11 October 1941, Mikhalevo Village, Kalinin Oblast

In his youth, Leonid Sokov diligently worked on his image as a rough-hewn country boy. He in fact was born in a Russian village, but moved to Moscow at the age of ten. Nevertheless, he apparently needed to overcome a serious culture gap to fit in the circle of capital city snobs and intellectuals, with whom he studied at the Stroganov School and where a series of ideas was being elaborated that later would be called Sots Art. Moreover, he was the one who displayed the greatest activity in the discussions held in the early 1970s by the young rebels who wanted to find ways of integrating the factures of Soviet and contemporary art. Yet, he managed to find the coziest method to earn a living that did not require any serious moral compromises. He designed children’s playgrounds, which in those days usually involved wooden animalistic sculptures in a pseudo-folk style. The “children’s” sphere permitted substantial deviations from the canons of Socialist Realism and it even welcomed a certain amount of the “primitive” and coarseness, harking back to folk art. Of course, Russian folkloric poetics had no problem with lewdness, so there is nothing surprising when the common folk sculptural format of a tilting, never-falling doll is endowed with a juicy content—we find before our eyes a merrily swaying penis, painted gold.

Moreover, Sokov discovered serious critical potential in this seemingly innocent sphere. For example, researchers claim that one of the favorite subjects of Russian folk pictures—“How the Mice Held the Cat’s Funeral”—actually goes back to caricatures of Emperor Peter the Great.
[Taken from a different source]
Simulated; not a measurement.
{"formula": "TaNi9Ga2", "space_group": "P4/mmm", "property": "magnetic ground state among collinear orders", "method": {"name": "r²SCAN", "program": "dft", "known_error": "On metals of V to Ni other than oxides and halides in our tests, it told rightly whether a magnet has a net moment or is an antiferromagnet in 82 of 96, made strong magnets' net moments 14% too large on average, and gave moments to 13 of 22 that have no magnetic order. Its competing phases and elements may have used any of our builds. Put on one zero, their energies agreed within 0.13 meV per atom in nine of ten, but about one magnetic run in fifty ended in another state."}, "notes": ["The moments are spins alone, and a site's is that within a sphere whose radius is about 0.4 of its atom's shortest bond.", "A label such as Ni2 counts that element's sites, in the structure's order.", "The values with spin–orbit coupling rest on a further run, with no atom moved and the spins started along c. All the others leave it out.", "Moments that are too large can reverse the polarisation's sign, as they do in iron.", "In our tests r²SCAN made most magnetic metals' net moments too large, a few by over half. A weak moment can be several times too large, and even a large one may not be real."], "caution": "Some of these results are doubtful; see the notes after them.", "structure": {"cell": {"a": 3.586, "c": 10.597}, "sites": [["Ta", "1a", 0, 0, 0], ["Ni", "1c", 0.5, 0.5, 0], ["Ni", "2e", 0, 0.5, 0.5], ["Ni", "2h", 0.5, 0.5, 0.3363], ["Ni", "4i", 0, 0.5, 0.1707], ["Ga", "2g", 0, 0, 0.3383]], "relaxed_in": "r²SCAN", "starting_structure": "a calculated one, made by putting other elements into a structure from the Materials Project or the Crystallography Open Database and relaxing it with the learned potential PET-OMat"}, "values": {"magnetic_order": "ferromagnetic", "kind_of_order_is_decided_in_this_method": false, "net_moment_μB_per_formula_unit": 0.82, "magnetisation_T": 0.07, "site_moments_μB": {"Ni2": 0.23, "Ni3": 0.2, "Ni4": 0.05}, "spin_polarisation_at_fermi_level_percent": -74, "with_spin_orbit": {"sizes_of_spin_moments_μB": {"Ni": {"from": 0.0, "to": 0.22}}, "net_spin_moment_μB_per_formula_unit": 0.82}, "without_it_on_the_same_k_points": {"sizes_of_spin_moments_μB": {"Ni": {"from": 0.0, "to": 0.22}}, "net_spin_moment_μB_per_formula_unit": 0.82}, "list_of_orders": [{"order": "parallel spins", "energy_meV_per_magnetic_atom": 0}, {"order": "spins opposed in all of the Ni3–Ni3 pairs at 7.13 Å", "energy_meV_per_magnetic_atom": 0.6}, {"order": "no moments", "energy_meV_per_magnetic_atom": 6.4}]}, "ground_state": {"method": "r²SCAN", "program": "dft", "energy_above_hull_meV_per_atom": 0}, "notes_on_the_results": {"notes": ["By their coarse meshes of k-points, the list's energies can be several meV off.", "The polarisation is averaged over about 0.1 eV, and is negative since it favours the minority spin.", "The magnetic order is undecided, since the lowest states are too close to rank with confidence. One of them has opposed spins and no net moment, and the values are for another. DFT often gives a metal weak moments that the real one lacks, so this one's may not be real.", "This is the lowest state found from 13 collinear starts. The list's distances and energies, per magnetic atom, are from rougher runs with fewer k-points, on the structure relaxed from parallel spins. With the full k-points, and relaxed only where that promised a gain, the best other state lies within 0.1 meV per magnetic atom of it. The atoms that count as magnetic here are 4/9 of the Ni."]}}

So there is nothing surprising in Sokov’s kinetic toy, which has melancholy Stalin and Hitler hammering the world globe.  The original version has a muzhik and a bear hammering something on an anvil. We are given an extremely simple, unambiguous message—two great dictators are making an enormous effort to physically destroy (or re-forge?) the world.

The bear appears as hero in a graphic drawing, where Stalin and the bear jointly urinate in the snow to make the letters USSR. This is easy to decipher as well—the Soviet myth was created by Stalin, using the Russian imperial mythology, embodied in the totemic image of the bear.
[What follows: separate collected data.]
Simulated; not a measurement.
{"formula": "BiTeI", "space_group": "P6_3mc", "property": "electric field gradients and quadrupole couplings", "method": {"name": "r²SCAN+rVV10", "program": "dft", "known_error": "In our tests on 74 crystals, 83 quadrupole couplings of various elements lay typically 10% from the measured ones, and within 25% four times in five, though small ones can be far off."}, "notes": ["The gradients are for atoms at rest. Vzz is the tensor's principal value of largest size. A coupling is the size of eQVzz/h, for the isotope's tabulated quadrupole moment Q (Stone, IAEA, INDC(NDS)-0833, 2021, and for Bi arXiv:2503.19488). The gradients are calculated with harder PAW data than usual, which can change the gradients at elements other than Bi by about a tenth.", "Spin–orbit coupling is left out, which can move the gradients at and beside Bi, Te and I. In our tests it moved some heavy elements' by next to nothing, and Bi's in Bi₂Se₃ by over half.", "The remaining notes are on the crystal's structure and ground state.", "The ground state's two gaps alone don't show whether spin–orbit coupling has inverted the bands.", "Without spin–orbit coupling, the gap in r²SCAN+rVV10 of a compound of Pb, Bi or Po can be far wider than the real one, as it is in PbTe and Bi₂Te₃.", "With spin–orbit coupling a gap in r²SCAN+rVV10 is usually too narrow, unless the bands are inverted, so it needn't be nearer the real one than the gap without."], "structure": {"cell": {"a": 4.354, "c": 14.067}, "sites": [["Bi", "2b", "1/3", "2/3", 0], ["Te", "2b", "1/3", "2/3", 0.3788], ["I", "2a", 0, 0, 0.1494]], "relaxed_in": "r²SCAN+rVV10", "starting_structure": "a guess, made by putting other elements into another crystal's structure, and relaxing or resizing it with learned potentials"}, "values": {"sites": {"Bi": {"Vzz_1e21_V_per_m2": 4.94, "asymmetry": 0.0, "Vzz_axis": "along c", "isotope": "209Bi", "quadrupole_coupling_size_MHz": 50.4, "highest_NQR_line_MHz": 8.4}, "Te": {"Vzz_1e21_V_per_m2": -6.39, "asymmetry": 0.0}, "I": {"Vzz_1e21_V_per_m2": 12.6, "asymmetry": 0.0, "isotope": "127I", "quadrupole_coupling_size_MHz": 210, "highest_NQR_line_MHz": 63.0}}}, "ground_state": {"method": "r²SCAN+rVV10", "program": "dft", "energy_above_hull_meV_per_atom": 0, "magnetic_order": "none"}, "notes_on_the_results": {"notes": ["By Löwdin's projections, Bi's p orbital along the axis of Vzz holds 0.82 electrons, and the two across it 0.85 each on average. These counts move charge from anions to cations, so they compare only between sites with like neighbours, and to about 0.03 electron. In our tests an imbalance of under 0.2 electron followed the gradient poorly."]}, "run_times": {"this_property": ["r²SCAN+rVV10 single point with electric field gradients (6 atoms, 243 k-points, 800 eV cutoff): 50 s on 4 vCPUs (Intel Xeon).", "r²SCAN+rVV10 single point (6 atoms, 243 k-points): 29 s on 4 vCPUs (Intel Xeon).", "Together these used 5.3 vCPU-minutes."]}}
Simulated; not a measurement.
{"formula": "Cu3Al", "space_group": "Pnma", "property": "electric field gradients and quadrupole couplings", "method": {"name": "r²SCAN", "program": "dft", "known_error": "In our tests on 74 crystals, 83 quadrupole couplings of various elements lay typically 10% from the measured ones, and within 25% four times in five, though small ones can be far off."}, "notes": ["The gradients are for atoms at rest. Vzz is the tensor's principal value of largest size. A coupling is the size of eQVzz/h, for the isotope's tabulated quadrupole moment Q (Stone, IAEA, INDC(NDS)-0833, 2021). A site's number counts its element's sites in the structure's order."], "caution": "Some of these results are doubtful; see the notes after them.", "values": {"sites": {"Cu1": {"Vzz_1e21_V_per_m2": -2.21, "asymmetry": 0.71, "Vzz_axis": "along b", "isotope": "63Cu", "quadrupole_coupling_size_MHz": 11.7, "highest_NQR_line_MHz": 6.35}, "Cu2": {"Vzz_1e21_V_per_m2": 1.9, "asymmetry": 0.8, "Vzz_axis": "at 46° to its shortest bond (to Al)", "isotope": "63Cu", "quadrupole_coupling_size_MHz": 10.1, "highest_NQR_line_MHz": 5.57}, "Al": {"Vzz_1e21_V_per_m2": -0.29, "asymmetry": 0.8, "isotope": "27Al", "quadrupole_coupling_size_MHz": 1.04, "highest_NQR_line_MHz": 0.284}}}, "structure": {"cell": {"a": 4.583, "b": 8.305, "c": 5.108}, "sites": [["Cu", "4c", 0.0727, 0.25, 0.1131], ["Cu", "8d", 0.2488, 0.0001, 0.8648], ["Al", "4c", 0.0674, 0.25, 0.604]], "relaxed_in": "r²SCAN", "starting_structure": "a calculated one from the Alexandria database"}, "ground_state": {"method": "r²SCAN", "program": "dft", "energy_above_hull_meV_per_atom": 43, "magnetic_order": "none"}, "notes_on_the_results": {"notes": ["By Löwdin's projections, Cu1's d orbitals hold 9.75 electrons, and dxy + dx²−y² − (dxz + dyz)/2 − dz² is −0.04, with z along the axis of Vzz; Cu2's d orbitals hold 9.76 electrons, and dxy + dx²−y² − (dxz + dyz)/2 − dz² is +0.04, with z along the axis of Vzz. These counts move charge from anions to cations, so they compare only between sites with like neighbours, and to about 0.03 electron. A positive imbalance makes Vzz more positive, but uneven p orbitals, which aren't counted, often outweigh it.", "At Al, a coarser mesh of k-points may change the gradient by up to a quarter, or by 0.04 × 10²¹ V/m² where it is small.", "Where the asymmetry is near 1, Vzz's sign and axis say little.", "The remaining notes are on the crystal's structure and ground state.", "The crystal lies 43 meV per atom above another structure of this formula, one from the Materials Project in space group Pmmn."]}, "run_times": {"this_property": ["r²SCAN single point with electric field gradients, 2 runs (16 atoms): 13 s (450 k-points) and 22 s (980 k-points) on 16 vCPUs (AMD EPYC).", "r²SCAN single point (16 atoms, 450 k-points): 19 s on 16 vCPUs (AMD EPYC).", "Together these used 14 vCPU-minutes."]}}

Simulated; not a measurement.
{"formula": "Sr2CoGe2O7", "space_group": "P-42_1m", "property": "effective masses", "method": {"name": "r²SCAN+U without spin–orbit coupling or phonons, as the bare bands' conductivity masses, averaged over each edge's carriers at 300 K", "program": "The DFT code and BoltzTraP2 26.3.1"}, "notes": ["A carrier's mass is the harmonic mean over directions.", "The distance to the next band is the least at one k-point, among the states within 0.1 eV of the edge.", "The moments are held in their order, which a real crystal may have lost at 300 K. Another order, even of nearly the same energy, can halve or double a heavy mass.", "Values are capped at 50 mₑ. A heavier mass is only rough, and the interpolation's noise can make it far too light.", "These masses can depend strongly on the U, and with the same U two codes differed by a quarter in one of our tests. Real carriers in such a crystal may hop as small polarons, which are left out.", "The remaining notes are on the crystal's structure and ground state.", "In our tests on oxides, the gap in r²SCAN with a U missed measured ones by 0.5 eV on average, and was about as often too wide as too narrow.", "r²SCAN+U can choose the wrong magnetic order, or give one to a crystal that really has none."], "caution": "Some of these results are doubtful; see the notes after them.", "structure": {"cell": {"a": 8.182, "c": 5.328}, "sites": [["Sr", "4e", 0.1653, 0.6653, 0.4933], ["Co", "2a", 0, 0, 0], ["Ge", "4e", 0.3574, 0.8574, 0.0496], ["O", "2c", 0, 0.5, 0.8179], ["O", "4e", 0.3615, 0.8615, 0.7264], ["O", "8f", 0.0815, 0.1798, 0.7909]], "relaxed_in": "r²SCAN+U (U = 2.3 eV on Co)", "starting_structure": "a measured one from the Crystallography Open Database"}, "values": {"electron_mass_mₑ": 0.44, "electron_masses_by_direction_mₑ": {"in the ab plane": 0.44, "along c": 0.44}, "electron_density_of_states_mass_mₑ": 0.43, "effective_density_of_conduction_states_at_300_K_per_cm3": 7.1e+18, "conduction_bottom_at": "Γ", "distance_to_the_next_conduction_band_of_its_spin_eV": 1.51, "hole_mass_mₑ": 26, "hole_masses_by_direction_mₑ": {"in the ab plane": 18, "along c": "over 50"}, "hole_density_of_states_mass_mₑ": 15, "effective_density_of_valence_states_at_300_K_per_cm3": 1.5e+21, "valence_top_at": "M", "distance_to_the_next_valence_band_of_its_spin_eV": 0.27}, "ground_state": {"method": "r²SCAN+U", "program": "dft", "energy_above_hull_meV_per_atom": 0, "magnetic_order": "antiferromagnetic"}, "notes_on_the_results": {"notes": ["Holes, whose edge lies at M: 18.3 mₑ in the ab plane and 150 along c, with a harmonic mean of 25.8. Their density-of-states mass, with all bands and valleys, is 15.4 mₑ. At the edge's own wavevector, the next band of its spin lies 0.35 eV lower. Among the states within 0.1 eV of the edge, that vertical distance falls to about 0.27 eV.", "The remaining notes are on the crystal's structure and ground state.", "One compound that might be among its lowest competing phases, Co₂₉Ge₁₃O₅₆ (from the Materials Project, space group R3, with 98 atoms in its primitive cell), went uncalculated, so the energy above the hull may be too low."], "on_the_method": {"known_error": "We have no test on magnets or on bands as narrow as its holes', whose masses depend strongly on the functional and the U, and whose real carriers often hop as small polarons."}}, "run_times": {"this_property": ["r²SCAN+U single point with band energies, 6 runs (24 atoms, 175 k-points, spin-polarised): from 41 s (bands at 28 k-points) to 6.4 min (bands at 320 k-points) on 16 vCPUs, summing to 16 min.", "BoltzTraP2, band interpolation and Boltzmann transport (24 atoms, 6 bands, 155 irreducible k-points): 10 s on 4 vCPUs (AMD EPYC).", "Together these used 4.2 vCPU-hours."]}}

But in this case the bear is not the bloodthirsty animal that attacks the peace-loving British lion in political cartoons that began to appear in the early nineteenth century. Nor does Stalin resemble a bloody dictator, he is merely a cheerful military man with luxuriant mustaches. This work is dated 1990, that is, a time when the totalitarian empire created by Stalin was already in collapse, and the Russian Bear no longer seemed so threatening.  Stalin and the Bear chatting with him are grinning—they must be sharing the latest joke.

In 1981, Leonid Sokov immigrated to the USA and settled in New York, as did many Sots Art artists. In the USSR, Sokov’s monumental jokes reached a potentially unlimited audience. The most varied strata told political jokes, from peasants to members of the Central Committee of the CPSU. However, American viewers didn’t get them, to put it mildly. So Sokov created a joke especially for Americans. He began a series using the image of Marilyn Monroe. The sex symbol of all time and every nation accepted the courtship of the Russian Bear or had an intimate dinner and flirted openly with the Generalissimo Stalin. On another occasion, Sokov inserted the mass media image of Marilyn into canonic Soviet iconography. A famous portrait of the smiling pop star replaces Lenin in the double bas-relief “Lenin-Stalin.”

Surrealists liked to quote Lautréamont’s line about a “chance meeting on a dissecting-table of a sewing-machine and an umbrella.”  Sokov reminds us of McLuhan’s “The medium is the message.”

Sokov once expressed the hope that a hundred years from now no one would be able to recall if Stalin and Monroe had ever actually met. Fortunately he is mistaken—there is the hope that the red dictator will be recognizable then only to students who paid attention in their course on twentieth-century history.

I think the same will hold with Sokov’s most famous, signature work—“Meeting of Two Sculptures.” Sokov’s source was a small sculptural work by Konstantin Klodt (1924), who worked as a sculptor at the Kaslinsky foundry. This small statuette was reproduced in vast numbers in subsequent years. Its original intended use, on a desk, creates an amusing psychological collision. The leader of the world proletariat, “The Most Human Human,” as he was called, gazes ironically at the modernist monster striding determinedly toward him. This is a good place to remind you that Sokov has good reason to define his style as “folkloric Pop Art.” So we will continue guessing—is the sculptor mocking the trivialness of Soviet ideology, or, as a postmodernist, is he criticizing modernism?